Introducing the Next Generation of Hunters — Part 1
By Jason Houser
Imagine if just one out of three hunters made the pledge to introduce a new person to our sport. The difference would be felt for generations to come. That is exactly what NSSF is working to accomplish with the +ONESM Movement.
Letsgohunting.org makes it easy for you to get involved. Start by taking the +ONE Pledge and inviting someone to join you for your next hunt. Of course, that doesn’t automatically make your mentee a hunter, so let’s talk about what it takes to make that happen.
After the Invitation
Continuing the tradition of hunting depends on the recruitment of new hunters, but recruitment is just half the battle. Once you’ve extended the invitation and it’s accepted, now the real work begins.
If it were not for my dad who passed down his love for hunting to me, I would have missed out on some very special times between a father and his young son. We started with squirrels, then upland birds and then eventually big game such as my favorite, white-tailed deer. I consider myself a fortunate man to have had my dad teach me about hunting when other kids my age were off playing in the backyard.
Certainly, the actual hunting was a big part of the whole experience, but Dad took care of the details, and that’s critical to successful mentoring. When mentoring, there is much a mentor needs to instill in a future hunter before that person ever picks up a firearm or bow and heads off to the woods. Things like gun safety, hunting ethics and dealing with the death of an animal are all things we as mentors and experienced hunters need to help new sportsmen and -women understand, especially if those new hunters are youths. Covering these details — presenting the wider picture of hunting — is even more critical when you consider that many people who want to get involved in hunting don’t have a father, grandfather, mother or aunt to teach them what they need to know. They don’t know anyone who hunts — and that’s where you come in.
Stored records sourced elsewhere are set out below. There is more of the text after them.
Cu5 0.00084 -0.00035 -0.00042
Cu6 -0.00084 0.00012 0.00074
Cu7 0.00008 0.00163 -0.00142
Cu8 -0.00070 0.00175 0.00001
Cu9 -0.00047 0.00008 -0.00067
Cu10 0.00002 -0.00123 0.00215
In1 0.00012 -0.00120 -0.00181
In2 0.00142 -0.00335 -0.00057
In3 0.00222 -0.00089 -0.00016
In4 0.00113 -0.00126 0.00175
In5 0.00065 -0.00069 0.00173
In6 0.05770 0.00273 -0.00033
In7 -0.00014 0.00115 0.00026
In8 -0.00083 0.00155 -0.00111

None of us mentor someone so that person can have a one-time experience. We mentor because we want them to become a hunter for life. Getting to that requires imparting an understanding of the role hunters play in wildlife conservation. Explain where your license fees go, talk about why tags and bag limits are necessary, show them public hunting lands and non-hunting habitat that benefit from hunters.
There are many anti-hunting groups that are all too happy to tell your child how hunting is cruel to the “poor” animals. When you demonstrate the opposite, you help your mentee understand why hunting is not just a pastime but critical to healthy wildlife populations and habitats.
I firmly believe that every hunter just starting out, young or old, should successfully complete a hunter education course offered by their state’s wildlife agency. Not only is it required in most states to purchase a hunting license, those taking the courses learn valuable lessons that will stick with them for the rest of their lives.
Of course, not everyone who wants to try hunting is sure they’re going to stick with it. Thankfully, there are many states that have apprentice hunting license programs. These programs match mentors with those interested in hunting, but because the mentor stays with their charge throughout the entirety of their first experiences in the field, it is not required that the person being mentored first complete a hunter ed course. The approach is “try before you buy,” and it’s one many states are finding to be a success at improving hunter numbers. If you’re reading this, you’re already interested in being a mentor, and if your state offers an apprentice license program, you’ll have a natural entry point to introducing someone new to hunting.
Before the Firearm
Getting a person involved in a hunt before he or she carries a firearm afield is essential. I prefer to start off someone new with a hunt for small game — squirrels, rabbits, etc. — but waterfowl and upland bird hunts, especially those that involve dogs, can really spark excitement in someone new to hunting.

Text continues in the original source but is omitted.